For small $\epsilon$ I want to prove \begin{align} \det(I+\epsilon A) = 1 + \epsilon tr(A) + \frac{\epsilon^2}{2} \left((tr(A))^2 - tr(A^2) \right) + O(\epsilon^3) \end{align} Furthermore I want to know how to calculate higher order terms in general.
For the linear order I found one in Find the expansion for $\det(I+\epsilon A)$ where $\epsilon$ is small without using eigenvalue.
How about in general high order terms?
On
From @user721481
Note that \begin{align} &log(det(I+\epsilon A)) = tr(log(I+\epsilon A)) = tr(\epsilon A - \frac{\epsilon^2 A^2}{2} + \cdots ) \\ &det(I+\epsilon A) = e^{tr(log(I+\epsilon A))} = 1 + \epsilon tr(A) + \frac{\epsilon^2}{2} \left((tr(A))^2 - tr(A^2) \right) + O(\epsilon^3) \end{align} In the process I used taylor expansion of $e^x$ and $log(1+x)$.
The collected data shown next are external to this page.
DFT results

Within r2SCAN+rVV10, TlBiSnCl6 in P42nm, tetragonal is found to have an average volume of thallium atoms by Bader partitioning of 31.7 Å3, an average volume of bismuth atoms by Bader partitioning of 20.6 Å3, an average volume of tin atoms by Bader partitioning of 22.4 Å3 and an average volume of chlorine atoms by Bader partitioning of 34.7 Å3. K2CeSi6O15 in C2/c, monoclinic was studied in r2SCAN, where its average volume of potassium atoms by Bader partitioning equals 20.1 Å3, its average volume of cerium atoms by Bader partitioning equals 15.9 Å3, its average volume of silicon atoms by Bader partitioning equals 2.8 Å3 and its average volume of oxygen atoms by Bader partitioning equals 17.7 Å3. Within r2SCAN, TlBiMg2O6 in R3, rhombohedral is found to have an average volume of thallium atoms by Bader partitioning of 15.8 Å3, an average volume of bismuth atoms by Bader partitioning of 13.2 Å3, an average volume of magnesium atoms by Bader partitioning of 4.7 Å3 and an average volume of oxygen atoms by Bader partitioning of 13.8 Å3. Within r2SCAN+rVV10, BaSn2O3 in C2/m, monoclinic is found to have an average volume of barium atoms by Bader partitioning of 24.9 Å3, an average volume of tin atoms by Bader partitioning of 23.8 Å3 and an average volume of oxygen atoms by Bader partitioning of 15.0 Å3.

Crystal & Symmetry & Functional & Shortest distance from Cs to its first shell of neighbours [Å] & Longest distance from Cs to its first shell of neighbours [Å] \\
\hline
Cs4 Pb1 Se6 Sn1 & Cm, no. 8 & GGA-PBE & 3.629 & 4.498 \\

Calculations on SiH2_ads → SiH_ads + H_ads on silicon-terminated tetragonal WSi2(112) with rev-vdW-DF2 (remark: not checked against measurements) yield a reaction energy relative to isolated adsorbed species, without coadsorbate interactions of -0.21 eV. Calculations on CH3C(C)CH* → CH3C(C)C* + H* on Ni(111) with optB88-vdW//rev-vdW-DF2 (remark: not checked against measurements) yield a reaction energy relative to isolated adsorbed species, without coadsorbate interactions of 0.15 eV. Calculations on the reaction Ru(Me-amd)2* → Ru(Me-amd)* + Me-amd* on Ru(10-15) (Me-amd: N,N'-dimethylacetamidinate) with optB88-vdW//rev-vdW-DF2 (remark: this method puts whole depositions too far uphill) yield a reaction energy relative to isolated adsorbed species, without coadsorbate interactions of -0.42 eV. Calculations on the etch step H(g) → H (on the site's own Si), with the surface's Ge-Si (the named bond) parted (the first reaction of H• near the Si-Ge back bond of (*Ge)2SiH2; once the site has reacted with 1 H2) on Si0.5Ge0.5(100)-(2×1), with one H on each dimer atom (at a site where one Si atom starts bonded to H at 1.49, H at 1.49, Ge at 2.38, Ge at 2.38 Å, 1.22 nm² cell) with HSE06-D3(BJ)//r²SCAN+rVV10 with a ωB97M-V cluster correction (remark: not checked against measurements; one random arrangement of the alloy) yield a reaction energy referenced to the separated reactants of -1.28 eV. Calculations on the reaction Al(iPr-amd)(CH3)* → Al(iPr-amd)* + CH3* on Al/Co-terminated CoAl(110) (iPr-amd: N,N'-diisopropylacetamidinate) with RPBE//rev-vdW-DF2 (remark: this method puts whole depositions too far uphill) yield a reaction energy relative to isolated adsorbed species, without coadsorbate interactions of -0.72 eV. With rev-vdW-DF2//r²SCAN+rVV10, we obtain for the reaction Hf(NMe2)4 → C8H23HfN4* + H* (by C-H scission; Hf(NMe2)4 = tetrakis(dimethylamido)hafnium) at a full inhibitor layer of acetic acid (bound by AcOH → C2H3O2* + ½ H2; 7.4 per nm²), less one molecule per cell, on clean tungsten (110) surface (1.48 nm² cell) (remark: not checked against measurements; a product has no bond to the surface, and might desorb) a reaction energy to the adsorbed products, relative to the separated reactants of 1.29 eV. Calculations on the elementary step CHC* → CH* + C* on Al3Ta(110) with Al termination with rev-vdW-DF2 (remark: not checked against measurements) yield a reaction energy relative to isolated adsorbed species, without coadsorbate interactions of 0.74 eV. With r²SCAN+rVV10//rev-vdW-DF2, we obtain for the reaction Hf(CH3NCH2)(N(CH3)2)* → Hf(N(CH3)2)* + CH3NCH2* on Si-terminated HfSi(210) (axes b < c < a) (remark: this method puts whole depositions too far uphill) a reaction energy relative to isolated adsorbed species, without coadsorbate interactions of 1.40 eV. With optB88-vdW//r²SCAN+rVV10, we obtain for the reaction O-H* + HfCp(NMe2)3 → O-Hf(C5H5)(NMe2)2* + HNMe2 (HfCp(NMe2)3 = (cyclopentadienyl)tris(dimethylamido)hafnium) on β-Si3N4(0001) with 6.0 × 10¹⁴ cm⁻² OH and 6.0 × 10¹⁴ cm⁻² NH (1.50 nm² cell) (remark: not checked against measurements; the gaseous product is hardly bound there; the slab has a lower form) a reaction energy to the adsorbed products, relative to the separated reactants of -1.60 eV. With RPBE//rev-vdW-DF2, we obtain for the Mo(111) surface reaction cyclo[C(CC)CCHCHCHCH](ad) → cyclo[CCCHCHCHCH](ad) + C2(ad) (remark: not checked against measurements) a reaction energy relative to isolated adsorbed species, without coadsorbate interactions of -0.38 eV. With r²SCAN+rVV10, we obtain for the reaction MoO2Cl2 → MoOCl2* + O* at a full inhibitor layer of butanal (bound by butanal → C4H7O* + H*; 3.8 per nm²) on clean (001) surface of C54-TiSi2 (1.57 nm² cell) (remark: not checked against measurements; other bonds change too; the inhibitors move aside, over an unknown barrier; the slab has a lower form) a reaction energy to the adsorbed products, relative to the separated reactants of -2.59 eV. Calculations on the reaction O-H* + SiH3Cl → O-SiH2Cl* + H2 on a-Al2O3 with an OH site density of 7.2 sites/nm² (1.11 nm² cell) with ωB97M-V//r²SCAN+rVV10 (remark: not checked against measurements; one patch of a glass that a learned potential made; other bonds change too; the slab has a lower form) yield a reaction energy to the adsorbed products, relative to the separated reactants of -1.30 eV, a net reaction energy with reactants and products at infinite separation of -1.18 eV and an energy required to desorb the gaseous product of 0.12 eV. Calculations on the reaction Ti(Cp)* → Ti(cyclo[CCHCHCHCH])* + H* on Si-terminated TiSi(210) (axes b < c < a) with r²SCAN+rVV10//rev-vdW-DF2 (remark: this method puts whole depositions too far uphill) yield a reaction energy relative to isolated adsorbed species, without coadsorbate interactions of 0.40 eV. Calculations on the reaction [CH3O]* + Hf(NMe2)4 → NMe2* + [CH3O]Hf(NMe2)3 (Hf(NMe2)4 = tetrakis(dimethylamido)hafnium) at a full inhibitor layer of trimethoxy(propyl)silane (bound by Si(nPr)(OMe)3 → SiC5H13O2* + CH3O*; 1.7 per nm²), less one molecule per cell, on bare TiN(100) (1.78 nm² cell) with r²SCAN+rVV10 (remark: not checked against measurements) yield a net reaction energy with reactants and products at infinite separation of -0.02 eV. Calculations on the reaction Cu(hfac)(cod)* → Cu(CF3C(O)CC(CF3)O)(cod)* + H* on Cu(111) (cod: 1,5-cyclooctadiene, hfac: hexafluoroacetylacetonate) with r²SCAN+rVV10//rev-vdW-DF2 (remark: this method puts whole depositions too far uphill) yield a reaction energy relative to isolated adsorbed species, without coadsorbate interactions of -0.02 eV. With RPBE//rev-vdW-DF2, we obtain for the reaction Me-amd* → CH3CNCH3* + CH3N* on Si-terminated MnP-type RhSi(011) (axes b < a < c) (Me-amd: N,N'-dimethylacetamidinate) (remark: not checked against measurements) a reaction energy relative to isolated adsorbed species, without coadsorbate interactions of 1.15 eV.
Computed values

r2SCAN+rVV10 run on KInTe2 (I4/mcm) finished: harmonic average of the effective mass of holes over crystal directions = 0.596 m0
GLLB-SC run on MgBeSe2 (P3m1) finished: harmonic average of the effective mass of holes over crystal directions = 0.624 m0
DFT-PBEsol run on T2-MgAl2C2, at 4 GPa finished: harmonic average of the effective mass of holes over crystal directions = 0.611 m0
DFT (LDA) run on wurtzite ZnO (P63mc), +2.4% biaxial strain in the (0001) plane finished: harmonic average of the effective mass of holes over crystal directions = 0.425 m0, ΔE vs. the undeformed cell = 8.898 meV/atom, average in-plane stress (σ_xx + σ_yy)/2 (tensile > 0) = 5.313 GPa [measured: unstrained ZnO (wurtzite, P63mc): hole mass = 0.59 m_e]
DFT-PBEsol run on zinc-blende GaP (F-43m), -0.75% biaxial strain in the (001) plane finished: harmonic average of the effective mass of holes over crystal directions = 0.208 m0, Voigt–Reuss–Hill shear modulus = 52.99 GPa, VRH Young's modulus = 132.4 GPa, ΔE vs. the undeformed cell = 1.041 meV/atom, average in-plane stress (σ_xx + σ_yy)/2 (tensile > 0) = -1.079 GPa [measured: unstrained GaP (F-43m): hole mass = 0.6 m_e (weighted average), shear modulus = 56.5 GPa, Young's modulus = 142 GPa]
DFT-PBEsol run on ZnSiN2 (R-3m), -1.6% biaxial strain in the (0001) plane finished: harmonic average of the effective mass of holes over crystal directions = 0.658 m0, Voigt–Reuss–Hill shear modulus = 138.4 GPa, VRH Young's modulus = 356.7 GPa, elastic stiffness constant C11 = 615.6 GPa, elastic stiffness constant C12 = 153.6 GPa
revPBE run on c-BAs, -1.5% biaxial strain in the (001) plane finished: harmonic average of the effective mass of holes over crystal directions = 0.230 m0
DFT-PBEsol run on Li6BiSb (Pmmn), 2 + 2 superlattice finished: harmonic average of the effective mass of holes over crystal directions = 0.255 m0, Voigt–Reuss–Hill shear modulus = 25.03 GPa, VRH Young's modulus = 59.63 GPa, Poisson's ratio ν_H in the Hill approximation = 0.191, longitudinal wave speed c_L in a polycrystal = 3.896 km/s, polycrystalline transverse sound velocity = 2.407 km/s
DFT-PBEsol run on YAlN2 (P3m1) finished: harmonic average of the effective mass of holes over crystal directions = 1.875 m0, Voigt–Reuss–Hill shear modulus = 42.83 GPa, VRH Young's modulus = 116.5 GPa, elastic stiffness constant C11 = 201.1 GPa, elastic stiffness constant C12 = 92.33 GPa
PBEsol+D3 run on LaOCl (P4/nmm) (remark: doubtful) finished: harmonic average of the effective mass of holes over crystal directions = 1.496 m0
PBE+D3(BJ) run on cristobalite-type BPO4 (I-4) (remark: doubtful) finished: harmonic average of the effective mass of holes over crystal directions = 3.696 m0
GFN1-xTB (tight binding) run on zinc-blende BN, at 2 GPa finished: harmonic average of the effective mass of holes over crystal directions = 0.742 m0
DFT-r2SCAN run on 2H-AlN, -1% biaxial strain in the (0001) plane finished: harmonic average of the effective mass of holes over crystal directions = 0.697 m0, ΔE vs. the undeformed cell = 3.469 meV/atom, average in-plane stress (σ_xx + σ_yy)/2 (tensile > 0) = -5.149 GPa
AM05 run on ordered Ge0.25Si0.75 (P3m1), +1.6% biaxial strain in the (0001) plane, other dimensions held finished: harmonic average of the effective mass of holes over crystal directions = 0.185 m0, ΔE vs. the undeformed cell = 7.145 meV/atom, average in-plane stress (σ_xx + σ_yy)/2 (tensile > 0) = 3.341 GPa
DFT-r2SCAN run on ordered Sc0.5In0.5N (R-3m) finished: harmonic average of the effective mass of holes over crystal directions = 0.424 m0, Voigt–Reuss–Hill shear modulus = 115.8 GPa, VRH Young's modulus = 291.1 GPa, elastic stiffness constant C11 = 395.1 GPa, elastic stiffness constant C12 = 114.5 GPa
DFT-PBEsol run on HgZn2S3 (I-4m2) finished: harmonic average of the effective mass of holes over crystal directions = 0.249 m0, Voigt–Reuss–Hill shear modulus = 25.96 GPa, VRH Young's modulus = 69.54 GPa, elastic stiffness constant C11 = 113.4 GPa, elastic stiffness constant C12 = 38.61 GPa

Computed values

compound  space group  system  functional  energy relative to the unstrained structure [meV/atom]  uniaxial tensile stress (negative in compression) [GPa]
Y2CN2O2  P63/mmc  +1.5% uniaxial strain along [0001]  PET-OMat-S (machine-learned potential)  1.741  2.652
Simulation summary

Q: What does PBE give for the (11-20) surface of zinc sulfide (ZnS) (space group R3m, No. 160) (7.7 Å thick film)?
A: The electron affinity χ is 3.6 eV.
In experiments on ZnS (zincblende, F-43m), the electron affinity is 3.9 eV.

Task: estimate the HSE06@PBE result for the (11-20) surface of cesium oxide (Cs2O) (space group R-3m, No. 166) (10.6 Å thick film).
Answer: electron affinity χ 1.4 eV
When Cs2O (R-3m) is measured, the electron affinity is 0.6 eV.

Since $\frac12\left(\operatorname{tr}^2(A)-\operatorname{tr}(A^2)\right) =\frac12\left[(\sum_i\lambda_i)^2-\sum_i\lambda_i^2\right]=\sum_{i_1<i_2}\lambda_{i_1}\lambda_{i_2}$ and \begin{aligned} &\det(I+\epsilon A)=\prod_{i=1}^n(1+\epsilon\lambda_i)\\ &=1 +\epsilon\operatorname{tr}(A) +\epsilon^2\left(\sum_{i_1<i_2}\lambda_{i_1}\lambda_{i_2}\right) +\cdots +\epsilon^{n-1}\left(\sum_{i_1<i_2<\cdots<i_{n-1}}\lambda_{i_1}\lambda_{i_2}\cdots\lambda_{i_{n-1}}\right) +\epsilon^n\det(A), \end{aligned} the result follows. In theory, one may write the coefficients $\sum_{i_1<i_2<\cdots<i_k}\lambda_{i_1}\lambda_{i_2}\cdots\lambda_{i_k}$ in terms of the traces of the powers of $A$ by using Newton's identities, but for higher-order terms, such trace expressions can be quite complicated.